Amberrose the conductor wasn’t in the car for the scene, but somebody must have told her. She came to talk to me, asked what happened, protested when I said it was okay. She said she’d go talk to him and asked if I would accept his apology. I shrugged.
As humiliation lifted, anger rose. I was just sitting there eating my sandwich. I appreciated the musicians and performers. It was nice. So what if I am a weirdo traveling alone, or whatever the hell else singled me out. I am a forty year old weirdo, and I had enough bullying and tall strong people towering and yelling at me. So what that you made me cry. Crying in public since I was six and counting. Doesn’t change anything for me. Turned you from a performing artist into bullying loser piece of crap. How does this work out for you?
The train got to Williams. As I got off it, I ran into the sheriff guy. The conductor must have talked to him, because he said something like: “I hear I owe you an apology.” and “I am sorry if I upset you. We are just poor cowboys here…” Not too impressive. I said “that’s okay, you were doing your job the best you could,” and left.
Marion, Conrad, and the kids, were packing into their car in the parking lot. They waved. I stopped by and we chatted a little bit about what happened and our journeys. When he was younger, Conrad used to go onto long backpacking trips, several days and nights at a time of soul searching. He would find himself sensitive and vulnerable upon return, would feel energies in the room and such. Wondered if that’s what was happening with me. Soul searching? Not the words I use, but yeah I guess.

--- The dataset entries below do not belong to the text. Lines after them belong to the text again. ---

PET-OMAD-S (machine-learned potential) run on KInSe2 (I4/mcm) finished: V/N = 27.6 A^3/atom; vs lab value: KInSe2 (C2/c): volume 31.17 Å³/atom (diffraction)
DFT (PBEsol) run on VZr2CN2 (P3m1) finished: D_calc = 6.947 g/cm³, average nearest-neighbor distance = 2.186 Å, unit-cell edge length a = 3.161 Å, c lattice constant = 7.552 Å, ⟨d⟩ from the V site to its 6 NNs = 2.143 Å
DFT (PBEsol) run on body-centered cubic Rb finished: average DOS within approximately ±0.2 eV of the Fermi level = 0.892 states/eV per atom, mean Fermi velocity ⟨vF⟩ = 7.307 10⁵ m/s, direction-averaged Drude plasma frequency = 3.796 eV, orientation-averaged ρλ product = 24.94 10⁻¹⁶ Ω m²; vs lab value: plasma energy 3.65 eV (from optical plasma edge, core polarisation neglected)
MACE-MPA-0 (machine-learned potential) run on HfTaZr2N4 (No. 187) finished: E_form = -1.58 eV/atom
r2SCAN meta-GGA run on AlAgTi2 (No. 156) finished: D_calc = 5.702 g/cm³, average nearest-neighbor distance = 2.776 Å, unit-cell edge length a = 2.918 Å, c lattice constant = 9.109 Å, ⟨d⟩ from the Ag site to its 12 NNs = 2.888 Å
PET-OMat-S (machine-learned potential) run on MoWB (No. 156) finished: E_form = -0.17 eV/atom
DFT (PBEsol) run on Al2Ta (No. 139) finished: lowest q = 0 optical phonon frequency ν_opt (minus sign if imaginary) = 160.6 cm⁻¹
DFT (PBEsol) run on LiHf2 (No. 139) finished: elastic constant C13 = 40.62 GPa, elastic constant C33 = 36.48 GPa, elastic constant C44 = 44.15 GPa, direction-averaged Drude plasma frequency = 3.817 eV, intraband plasma energy for polarisation parallel to the basal plane = 3.902 eV, free-carrier plasma energy in the c direction = 3.641 eV
DFT-LDA run on rock-salt HfN (Fm-3m) finished: average DOS within approximately ±0.2 eV of the Fermi level = 0.295 states/eV per atom, mean Fermi velocity ⟨vF⟩ = 11.16 10⁵ m/s, polycrystalline shear modulus in the Voigt-Reuss-Hill approximation = 177.5 GPa, E_Hill = 447.0 GPa, elastic constant C11 = 692.9 GPa, elastic constant C12 = 117.7 GPa; vs lab value: shear modulus 174 GPa (rock salt), Young's modulus 420 GPa (ceramic, 298 K, 5% porosity), C11 679 GPa (rock salt), C12 119 GPa (rock salt)
rev-vdW-DF2 run on MgSiN2 (R-3m) (remark: doubtful: it includes the strain energy of another functional's geometry) finished: E_form = -1.03 eV/atom
DFT (PBEsol) run on half-Heusler NiMgSb (No. 216) finished: average DOS within approximately ±0.2 eV of the Fermi level = 0.472 states/eV per atom, mean Fermi velocity ⟨vF⟩ = 6.857 10⁵ m/s, polycrystalline shear modulus in the Voigt-Reuss-Hill approximation = 49.34 GPa, E_Hill = 125.9 GPa, elastic constant C11 = 160.3 GPa, elastic constant C12 = 59.95 GPa
r2SCAN meta-GGA run on cubic Laves phase Pd2Ca finished: average DOS within approximately ±0.2 eV of the Fermi level = 0.484 states/eV per atom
Simulation summary

As measured, InAs (F-43m) has a surface energy of 0.43 J/m² (single crystal, (110) face, indentation).
Q: What does RPBE give for the (10-10) surface of wurtzite InAs (P63mc) (15.1 Å film) (remark: doubtful: it includes the strain energy of another functional's geometry)?
A: The E_surf is 0.3 J/m^2.

Task: estimate the DFT (PBEsol) result for the (010) surface of Ga2Al3P5 (Cm) (5.8 Å film).
Answer: E_vac − E_VBM 5.6 eV

Q: What does DFT (PBEsol) give for Pb3Si2GeC6 (P31m)?
A: The hole effective mass mh* harmonically averaged over directions is 0.280 mₑ and the alloy formation enthalpy from the P3m1 parent compounds PbSiC2 and PbGeC2 is -5.123 meV/atom.

Q: What does HSE06+D3(BJ)-ATM give for a free-standing 2D crystal of ReS4W (remark: doubtful: this k-mesh is coarse for a metal)?
A: The work function Φ is 4.5 eV.

Task: estimate the SevenNet-l3i5 (machine-learned potential) result for W2MoSi6 (C2/m).
Answer: formation energy from the elements -0.4 eV atom⁻¹

Task: estimate the MACE-MPA-0 (machine-learned potential) result for trigonal AlGa4In3O12 (P-3m1).
Answer: cell volume per atom 12 Å^3/atom

Q: What does DFT (PBEsol) give for Cl substituting for Se in Cu3SSe2 (Cmcm) (1 in 12) (remark: doubtful: it includes the strain energy of another functional's geometry)?
A: The substitution energy E_sub is -0.2 eV.

Q: What does rigid-ion Morse (force field) give for a (010) slab of orthorhombic GeO4Si (P21212) (thickness t = 9.4 Å)?
A: The E_surf is 1.9 J/m^2.

Q: What does PW91 give for a (11-20) slab of trigonal C2Si (P3m1) (thickness t = 5.9 Å)?
A: The E_vac − E_VBM is 5.1 eV.

Q: What does DFT (PBE) give for Bi2Te3-type In2Te3 (R-3m)?
A: The electronic density of states near the Fermi level (within about 0.2 eV) is 0.259 states/eV per atom.

Task: estimate the r2SCAN meta-GGA result for a Ga-on-Al substitution in B2 AlIr (Pm-3m) (1 of 16 replaced) (remark: doubtful).
Answer: substitution energy E_sub 1.3 eV

Q: What does r2SCAN meta-GGA give for a Sc-on-Ta substitution in rhombohedral C3Hf2TaW (R3m) (1 of 4 replaced) (remark: doubtful: it includes the strain energy of another functional's geometry)?
A: The substitution energy E_sub is -0.3 eV.

Q: What does PET-OMat-S (machine-learned potential) give for monoclinic AsPSnZn (Cc)?
A: The cell volume per atom is 25 Å^3/atom.

Task: estimate the DFT (PBEsol) result for a free-standing 2D crystal of Se2Ti.
Answer: cell length a 3.474 Å, average nearest-neighbour interatomic distance 2.532 Å, height difference Δz between the highest and lowest atoms 3.091 Å and average distance from Ti to its 6 nearest neighbors 2.532 Å

When bulk ClCs (ClCs type, Pm-3m) is measured, the band gap is 8.3 eV (mostly low-temperature values).
Task: estimate the DFT (PBEsol) result for a (110) slab of rocksalt ClCs (thickness t = 12.2 Å).
Answer: calculated minimum vertical band gap 4.273 eV

Q: What does r2SCAN meta-GGA give for a (0001) slab of trigonal O3Pr2 (P-3m1) (thickness t = 5.9 Å) (remark: doubtful)?
A: The E_surf is 0.8 J/m^2.

Task: estimate the PBE+D3(BJ) result for a sheet of Bi2SSe2 (R-3m) (1 layer).
Answer: average nearest-neighbour interatomic distance 2.873 Å, height difference Δz between the highest and lowest atoms 6.858 Å and cell length a 4.073 Å

Q: What does AM05 give for a P-on-Te substitution (site 2 of 2) in trigonal Cd6SSe3Te2 (P3m1) (1 of 6 replaced) (remark: doubtful: it includes the strain energy of another functional's geometry)?
A: The substitution energy E_sub is 1.3 eV.

Task: estimate the r2SCAN meta-GGA result for a B-on-Ge substitution in tetragonal GeSn (P4/nmm) (1 of 16 replaced).
Answer: electronic density of states near the Fermi level (within about 0.4 eV) 0.486 states/eV per atom

Q: What does HSE03 give for orthorhombic Al3AsGaP3 (Amm2)?
A: The calculated Eg is 1.8 eV.

Q: What does DFT (PBE) give for a (11-20) slab of rhombohedral Cd2Mn3Te5 (R3m) (thickness t = 4.5 Å) (remark: not the ground state)?
A: The total magnetic moment per atom is 1.5 μB/atom.

Q: What does PET-OMat-S (machine-learned potential) give for a (11-20) slab of rhombohedral NaS2Y (R-3m) (thickness t = 8.0 Å)?
A: The E_surf is 0.8 J/m^2.

Experimentally, Cr (Im-3m) has a volume of 11.99 Å³/atom (diffraction).
Task: estimate the DFT (PBEsol) result for Cr (Im-3m).
Answer: cell volume per atom 11 Å^3/atom

Q: What does DFT (PBE) give for the (110) surface of Ti3Nb2N5 (I4/mmm) (6.4 Å film)?
A: The calculated Eg is 0.0 eV.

Formula, Symmetry, System, Method, Remark, Result
breakup of the free negative ion P(CF₃)⁻ into separated P and CF₃⁻ fragments, -, -, ωB97M-V//ωB97X-D3(BJ), not checked against measurements, dissociation energy (T = 0 K) 2.76 eV
"bare Si(100), with buckled dimers (p(2×2)) versus dried amorphous SiO2, with strained, exposed Si and 1.4 free OH per nm²", -, "initial uptake of AsH3 with no inhibitor, precursor supplied at 10 Pa", transition-state theory on r2SCAN+rVV10 (no better than guessing on published processes), "this method missed its lab check on sticking probabilities; first steps on ideal surfaces, not a film's selectivity; one patch of a glass that a learned potential made; the limits are for a further step that takes 1 s or no time; the slab has a lower form; this approach missed its lab check on selectivity", lower bound on log10 S at 600 °C (S being the uptake rate on bare Si divided by that on dried SiO₂) 4.4; upper bound on log₁₀[r_uptake(bare Si)/r_uptake(dried SiO₂)] at T = 600 °C 8.9
gas-phase reaction MoH2Cp2 + HOSiH2OSiH2OH → MoH(OSiH2OSiH2OH)Cp2 + H2, -, path: proton relay through the neighboring OH; second reactant: a molecular model of a pair of neighbouring silanols; surface modeled: silica, ωB97M-V//ωB97X-D3(BJ), not checked against measurements; the direct proton transfer may be lower, enthalpy of the singlet transition state relative to the separated reactants at 298 K 153.5 kJ mol⁻¹
Cl/Si(100)-(2×1) with Cl-Si-Si-Cl dimers, -, "etch step (*Si)2(*SiCl)SnCl + HCl(g) → (*Si)(*SiCl)SnCl2 + *SiH (HCl breaking the Sn-Si back bond; Sn in place of the reacting Si atom), 1.18 nm² surface cell", HSE06-D3(BJ)//r2SCAN+rVV10, "its k-points omit Γ, so the gap may be too wide", "calculated E_gap (thin slab, incl. surface states, before reaction) 1.92 eV; position of the slab's highest filled level prior to reaction, with the vacuum level set to zero -6.58 eV; slab LUMO energy vs. vacuum before the reaction step -4.66 eV; calculated energy gap Eg of the thin slab with its surface states at the transition state 1.77 eV; calculated thin-slab energy gap with the products still on the surface, taking surface states into account 2.01 eV"
"Na and Ga co-doped wurtzite ZnO (25% and 25% of cation sites, respectively)", -, "zero stress, one Zn₂₄Na₁₂Ga₁₂O₄₈ special quasirandom structure (SQS)", r2SCAN+rVV10, -, effective coordination number of oxygen 3.3; average bond distance of O to its bonded neighbors 1.945 Å
low-density amorphous structure of InGaZnO₄ at 5.53 grams per cubic centimetre, -, "O atom (bonded to 3 In at 2.06 to 2.10 Å), undefected host, quenched structure no. 4", HSE06 on r2SCAN geometries, such values missed their lab check; a learned potential made the glass, C_Q(¹⁷O) 3.90 MHz
monoclinic (P21/c) ZrO₂ with Gd on 12.5% and Ce on 6.25% of cation sites and compensating vacancies on 3.12% of O sites, -, "zero stress, one Zr₂₆Gd₄Ce₂O₆₂ special quasirandom structure (SQS)", HSE06 on r2SCAN+rVV10 geometries, not checked against measurements; 4f levels left out, calculated band gap (counting any defect levels) 3.77 eV
aqueous silicon–hydrogen bond oxidation in the Si(SiH₃)F₂–H cluster model of Si with peracetic acid as the oxidizing agent, -, "with 3 extra water molecules treated explicitly, 1 mol L⁻¹ etchant, oxidation via a multistep mechanism", LC-ωPBE-D3(BJ)/SMD//B3LYP-D4, this method missed its lab check, "Gibbs free energy of association of the separated reactants into the reactant complex at 25 °C 25.2 kJ mol⁻¹; relative Gibbs energy of TS1 (Si-O bond forming and H transfer, 25 °C, separated reactants taken as zero) 28.4 kJ mol⁻¹; free energy of the adduct intermediate relative to the isolated reactants at 25 °C 30.5 kJ mol⁻¹; Gibbs free energy change from the separate reactants to transition state 2 (O–H bond formation, Si–H and O–O bond rupture, H transfer) at 25 °C 92.7 kJ mol⁻¹; ΔGPC relative to isolated reactants (T = 25 °C) -443.8 kJ mol⁻¹"
"amorphous multicomponent oxide with In, Ga and Zn cations in a mole ratio of 2:1:1", -, "O atom (bonded to 2 In and 1 Ga; 3.15 Å from the defect) at interstitial H (charge +1; as a hydroxyl; nearest metals Zn at 2.5 Å, In at 2.6 Å, In at 2.7 Å, In at 2.9 Å and In at 3.2 Å)", LAK on r2SCAN geometries, such values missed their lab check; a learned potential made the glass, C_Q(¹⁷O) 4.13 MHz
hexagonal gallium nitride, -, "boron–vacancy complex (B_Ga–V_Ga), charge -2, spin 1/2, about C1 symmetry, nucleus: N with 1 B at 1.66 Å and 3 Ga at 1.99 to 2.00 Å, 2.5 Å from the atom with the most spin", DD-PBE0 on HSE06 geometries, -, ¹⁴N isotropic hyperfine coupling constant 16.7 MHz; nitrogen-14 anisotropic hyperfine parameter (A∥ − a)/2 3.75 MHz; e²Qq/h (¹⁴N) 0.79 MHz; spin density integrated over the atom's Voronoi cell 0.071 electrons
orthorhombic dinickel silicide, "Pnma, No. 62", "random distribution of Ni on the Si sublattice, concentration 19% on the silicon sublattice, 6.2 per 100 sites overall", r2SCAN on PBEsol geometries, -, approximate relative contribution of silicon to the PDOS at EF 3 %; approximate relative contribution of nickel to the PDOS at EF 97 %
amorphous In-Ga-Zn oxide (In:Ga:Zn = 3:1:1), -, "In atom (bonded to 6 O; 3.38 Å from the defect) at an O vacancy holding two H (charge 0; as two H on metals; the missing O was bonded to 1 In and 3 Zn; nearest metals Zn at 1.9 Å, Zn at 2.1 Å, In at 2.1 Å, Zn at 2.8 Å and Zn at 3.3 Å)", HSE06 on r2SCAN geometries, "such values missed their lab check, which had only other elements; a learned potential made the glass", indium-115 quadrupolar coupling C_Q 183 MHz
gas-phase dissociative ionization e⁻ + RuMe(CO) → Ru(CO) + CH3⁺ + 2 e⁻, -, -, r2SCAN-D4//ωB97X-D3(BJ), not checked against measurements, thermodynamic threshold (T = 0 K) 12.41 eV
a free-standing (001) film of 4 cation layers cut from tetragonal (P42/nmc) ZrO2, -, "indexed on a 3.6 × 3.6 × 5.2 Å cell, with 2 H2O taken up on each face per 26 Å² cell", LDA on r2SCAN+rVV10 geometries, "not checked against measurements; the film left that phase as it relaxed, and what it became depends on the search", "slab energy in excess of the bulk crystal and free H₂O at 0 K, divided by the total area of both surfaces -0.684 J/m²; energy above the monoclinic bulk (space group P21/c), with H₂O referenced to the free molecule at 0 K -221.2 meV per cation"
monoclinic ordered Ga₀.₁₂₅Al₀.₈₇₅N, "Cm, No. 8", "substitutional yttrium impurity at the gallium site (Y_Ga), ordered alloy, chemical potentials referenced to the elemental phases", rev-vdW-DF2 with HSE06 band edges, not checked against measurements, E_form (EF at midgap) -0.33 eV; equilibrium charge state for a mid-gap Fermi level 0.00 e
a 6-atom Nb cluster on Cu(111), -, unreacted with the surface, r2SCAN+rVV10, "this method missed its lab check; a larger cell may hold a lower, longer shape", energy of the heaped or upright form less the flat-lying form 0.45 eV
"amorphous multicomponent oxide with In, Ga and Zn cations in a mole ratio of 2:1:2", -, "O atom (bonded to 1 In, 1 Ga and 1 Zn; 2.66 Å from the defect) at interstitial H (charge -1; as a hydroxyl; nearest metals Ga at 2.5 Å, Ga at 2.6 Å, Zn at 2.7 Å, Zn at 2.7 Å and Zn at 3.0 Å)", r²SCAN, "such values missed their lab check; a learned potential made the glass; it may ionize in a larger cell; metals trap two of the electrons, and in HSE06 such forms are almost never as stable as charge +1; includes a lasting rearrangement of the glass", C_Q(¹⁷O) 4.48 MHz; EFG asymmetry parameter η 0.24
"initially bare Mo(110), after adsorbing 14.3 Br per nm²", -, "reaction 1/2 Br2(g) → Br(surface), 0.84 nm² cell", rev-vdW-DF2//r2SCAN+rVV10, "r2SCAN+rVV10 missed its lab check; a rebuilt layer, which a real surface needn't reach", "mean ΔE_rxn from zero up to this coverage -1.63 eV; incremental reaction energy, averaged from 10.7 per nm² up to this coverage -0.48 eV"
single Nb atom on freestanding 1H-MoS₂ monolayer with one S vacancy in the top S layer, -, -, r2SCAN+rVV10, "not checked against measurements; from below, a trap on the path costs more to leave", "penetration barrier from above, relative to the landing site 4.39 eV; through-sheet diffusion barrier from below, starting at the landing site 1.83 eV"
wz-GaN with a cation-site Sc concentration of 33.3%, -, "(0001) film, +3% epitaxial strain, one Ga₃₂Sc₁₆N₄₈ SQS supercell, single-domain state", r²SCAN, the same calculation in r2SCAN+rVV10 missed its lab check, "out-of-plane d33,f of a substrate-clamped film 15.41 pm/V"
the hcp Ru(0001) / 11 atomic planes of Ta-terminated WC-type TaN(0001) / hcp Ru(0001) junction, -, "listed from the bottom up, matched at 16:13:16 surface cells, strained by up to 1.4%, each crystal's close-packed rows turned from the last one's by 14° then 14°", r²SCAN, an idealized interface, "net Bader charge per unit area of the lower Ru -5.2 e/nm²; net sheet charge density of the TaN (Bader partitioning) 10.4 e/nm²; σ_Bader(Ru, top) -5.2 e/nm²"
P + Tl system (two neutral atoms in free space), -, "lowest state identified, atoms colliding head-on, vs. initial relative kinetic energy", scalar-relativistic MP2, not checked against measurements, internuclear separation at closest approach for E = 300 eV 0.840 Å; internuclear separation at closest approach for E = 1000 eV 0.599 Å
"hydroxylated α-cristobalite SiO₂(101) (4.9 OH/nm², single silanols)", -, "etch step (*O)2HfF2 + HF(g) → (*O)HfF3 + *OH (HF breaking the Hf-O back bond; once the site has reacted with 1 HF; Hf in place of the reacting Si atom; the site also has a dative bond to *OH), 1.63 nm² surface cell", r2SCAN+rVV10, -, ΔZPE for reactant adsorption 0.08 eV; zero-point energy correction to the reaction energy relative to the separated reactants 0.10 eV
gas-phase dissociative electron attachment e⁻ + Se(vinyl)Cl → Se(vinyl)⁻ + Cl, -, -, PBE0-D3(BJ)//ωB97X-D3(BJ), not checked against measurements, thermodynamic threshold (T = 0 K) 0.57 eV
Within PBEsol+D3(BJ), orthorhombic CuAg (Pmma) (remark: doubtful: it includes the strain energy of another functional's geometry) is found to have a ΔHf of 0.11 eV per atom.
Within optB88-vdW, tetragonal Ni2RuFeY4 (I4/mmm) (remark: doubtful: it includes the strain energy of another functional's geometry) is found to have a ΔHf of -0.33 eV per atom.
Within r2SCAN, trigonal Sn2Hf2O (P-3m1) is found to have a ΔHf of -0.90 eV per atom.
Within rVV10, triclinic SnBi2Se5 (P1) is found to have a ΔHf of -0.18 eV per atom.
orthorhombic Nb3CN2 (Amm2) was studied in PET-OMat-S (machine-learned potential), where its ΔHf equals -0.78 eV per atom.
orthorhombic ordered LaRu2Si1.5Ge0.5N (Amm2) was studied in PET-OMat-S (machine-learned potential), where its ΔHf equals -0.81 eV per atom.
Within BLYP, cubic CuPtCaSr (F-43m) is found to have a ΔHf of -0.67 eV per atom.
Within SevenNet-l3i5 (machine-learned potential), SrRhGa3 (I4mm) is found to have a ΔHf of -0.57 eV per atom.
Experiment gives CaSiO3 (phase not stated) a formation enthalpy of -1634.9 kJ/mol, or -3.3889 eV/atom (single crystal, 298 K). Within PBEsol, orthorhombic monocalcium silicate (P2_12_12_1) is found to have a ΔHf of -3.03 eV per atom.
Within r2SCAN, trigonal TiN2O6F2 (P-3) (remark: doubtful: it includes the strain energy of another functional's geometry) is found to have a ΔHf of -0.88 eV per atom.
Experimentally, SnSe (Pnma) has a formation enthalpy of -89.96 kJ/mol, or -0.4662 eV/atom. SnSe (P3m1) was studied in HSE06 (remark: doubtful: it includes the strain energy of another functional's geometry), where its ΔHf equals -0.35 eV per atom.
Within MACE-MPA-0 (machine-learned potential), orthorhombic ordered Rb0.5Li0.5Cl (Cmcm) is found to have a ΔHf of -1.99 eV per atom.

Right before they went to Grand Canyon, they spent several days on an Indian reservation, with Conrad’s old friends, practically family. Soul searching. First time for Marion and the kiddies. It was dark at night, so many stars. Conrad spotted a UFO when he was taking pictures of the stars with his professional camera. He showed me. Definitely: there were fixed stars, and there was a meandering trace of a bright flying object, unidentified to the present company.
Marion said, “When somebody is unkind to you, remember to look around and see how much love and kindness you receive, and notice that.” Yep. Good point. Can use a reminder, too. I told them how angry I felt. “If you journal, write down what happened and what you would have told him,” suggested Marion. “And burn that,” added Conrad. Well, apart from the burning part, here it is.
I hugged Marion and Conrad. They went to have dinner with friends. I went to look for the Arizona shuttle stop, to get back to Flagstaff for the night.
I went to the Lowell Observatory in Flagstaff late that evening. To see the stars on their clear dark sky, for Marion and Conrad, and for me. I went on a constellation sighting tour, looked through the McAllister telescope on something called Messier 3, and checked out a couple of smaller telescopes doing demos out on the grounds. There were no UFO sightings. An astronomer and I spotted a shooting star while we were talking about telescopes. She identified it as part of the Lyrid meteror shower.